## Exercise goal
Use the passage on the renaming of the South Asia Regional Studies Department to answer these questions.
1. What is the department's new name?
2. Which word was the new title designed to eliminate?
3. What funding did the U.S. Department of Education deny the department in the fall of 2000?

## Selected passage
•••••
SARS Department changes name to SASt

The South Asia Regional Studies Department was recently renamed the South Asia Studies Department, in an attempt to better define both the discipline and its objectives within the University's academic curriculum.

"The original name reflected a different view of what the department should be," School of Arts and Sciences Dean Samuel Preston said, adding that the department is more oriented towards cultural studies.

The decision was reached in the fall of 2002 by Preston and the department's chairman, Michael Meister, along with Walter Licht, former associate dean of the department.

Jody Chavez, assistant director for SASt, said that the name change reflected Penn's commitment to center all South Asia teaching in the SASt Department.

The new title was also designed to eliminate the word "regional" -- a "relic" of the 1950s, SASt Professor Harold Schiffman said.

"The term 'regional' gives the impression that there is knowledge of the region that is not useful outside that region, and that is not true," Schiffman said, adding that the change "should have happened a long time ago."

However, the department has faced larger problems over the past few years -- the necessity of the SARS Department was questioned in 2000, as it had not appointed any full-time faculty in 25 years and the number of standing faculty had decreased to less than half the original number.

And in the fall of 2000, for the first time in the Penn program's existence, the U.S. Department of Education denied the department Title VI funding.
•••••
## Recorded data

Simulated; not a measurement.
{"formula": "EuSbO2Br", "space_group": "Cmcm", "property": "refractive index and optical absorption", "method": {"name": "r²SCAN by independent particles, moved to HSE06's gap, without excitons, local fields, phonons or spin–orbit coupling", "program": "dft", "known_error": "In our test on PbTe, whose gap spin–orbit coupling nearly closes, this method falsely made it a solar cell of 28% efficiency."}, "notes": ["Spin–orbit coupling, which is left out, may change the gap and this spectrum.", "The onsets share the error of HSE06's gap. In our tests on three rock-salt chalcogenides of divalent europium, HSE06's gap was 1 to 1.5 eV narrower than the measured one, and we have no test on its other compounds.", "Coordinates of k are in the reciprocal axes of the conventional cell.", "The remaining notes are on the crystal's structure and ground state.", "r²SCAN can make the volume of a compound of divalent Eu 5% too small.", "r²SCAN puts europium's filled 4f states too high, so the real gap may be much wider than r²SCAN's.", "The ground state's two gaps alone don't show whether spin–orbit coupling has inverted the bands.", "With spin–orbit coupling a gap in r²SCAN is usually too narrow, unless the bands are inverted, so it needn't be nearer the real one than the gap without.", "r²SCAN can choose the wrong magnetic order, or give one to a crystal that really has none."], "caution": "Some of these results are doubtful; see the notes after them.", "structure": {"cell": {"a": 5.708, "b": 12.542, "c": 5.494}, "sites": [["Eu", "4c", 0, 0.1134, 0.25], ["Sb", "4c", 0, 0.4257, 0.25], ["O", "8e", 0.2752, 0, 0], ["Br", "4c", 0, 0.7559, 0.25]], "relaxed_in": "r²SCAN", "starting_structure": "a calculated one, made by putting other elements into a structure from the Materials Project or the Crystallography Open Database and relaxing it with the learned potential PET-OMat"}, "values": {"refractive_index_at_long_wavelengths": 2.1, "electronic_permittivity": 4.42, "refractive_index_at_589_nm": 2.24, "refractive_index_at_589_nm_by_polarisation": {"along a": 2.28, "along b": 2.2, "along c": 2.24}, "birefringence_at_long_wavelengths": 0.07, "birefringence_at_589_nm": 0.082, "abbe_number": null, "onset_of_direct_absorption_at_1_per_μm_eV": 2.4, "onset_above_band_gap_eV": 0.08, "onset_of_direct_absorption_at_10_per_μm_eV": 3.33, "direct_absorption_at_589_nm_per_μm": 0, "efficiency_of_an_ideal_solar_cell_0.5_μm_thick_by_direct_absorption_percent": 14.2}, "ground_state": {"method": "r²SCAN", "program": "dft", "energy_above_hull_meV_per_atom": 0, "magnetic_order": "ferromagnetic"}, "notes_on_the_results": {"notes": ["Spin–orbit coupling takes much of r²SCAN's gap, so this spectrum, which lacks it, may be far from the real one.", "Every transition is moved up by 1.84 eV, which makes the least direct gap 2.34 eV, as in HSE06. The band gap in HSE06 is 2.32 eV, and without phonons nothing is absorbed between the two.", "The transition across r²SCAN's least direct gap, at a point near k = (0, 0.62, 0), is forbidden or nearly so: its Kane energy 2|p|²/m is under 0.01 eV. No transition at that point up to 3.0 eV higher has a mean Kane energy of 1 eV.", "The polarisations' onsets lie close together: their spread, from where one reaches 1 per μm to where all do, is 0.02 eV.", "Up to 9 eV, the mean ε₂, smoothed by 0.1 eV, has 5 peaks, of which the lowest in energy and the most prominent are 1.5 at 2.8 eV, 1.6 at 3.5 eV, 5.1 at 7.2 eV and 6.5 at 8.1 eV.", "The mean index rises by 0.2146 from 656 to 486 nm, for an Abbe number of 5.8, which doesn't count, since the crystal absorbs at or near those wavelengths.", "Sunlight (AM1.5G) offers 8.6 mA/cm² above the band gap of 2.32 eV, of which a film 500 nm thick on a mirror, with no reflection at its front, absorbs 7.6. With only the radiative loss of a perfect absorber with that gap, a film's efficiency would be 14.2%. That is as uncertain as the absorption near the edge.", "The shift exceeds the gap that it corrects, so the strength of the absorption near the edge is uncertain. Where that absorption is strong, the index is uncertain too, even at long wavelengths. In a magnet one shift for all transitions is crude, and those within an ion's own shell, which colour many such crystals, are missing. If p, d or f levels of Sb form a band edge, spin–orbit coupling mixes them, which can brighten a weak or forbidden transition, though not one that parity forbids. r²SCAN misplaces the f levels of Eu, so the transitions from or to them are unreliable.", "The remaining notes are on the crystal's structure and ground state.", "Going by its formulas, the lowest mixture of competing phases holds more trivalent Eu than the crystal does. r²SCAN binds that ion too weakly, and so puts the crystal too low against that mixture."]}, "run_times": {"this_property": ["HSE06 single point with band energies (10 atoms, 36 k-points, bands at 8 k-points, spin-polarised): 15 s on 16 vCPUs (AMD EPYC).", "r²SCAN single point with independent-particle optics (10 atoms, 240 k-points, 120-point k-mesh for the optics, 121 bands, k·p interpolation between the k-points, spin-polarised): 4.0 min on 4 vCPUs (Intel Xeon).", "r²SCAN single point with independent-particle optics (10 atoms, 240 k-points, 1 k-point for the optics, 39 empty bands, spin-polarised): 2.1 min on 4 vCPUs (Intel Xeon).", "Together these used 29 vCPU-minutes."]}}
•••••
## Your solution
1. The department's new name is the South Asia Studies Department.
2. The new title was designed to eliminate the word "regional".
3. The U.S. Department of Education denied the department Title VI funding.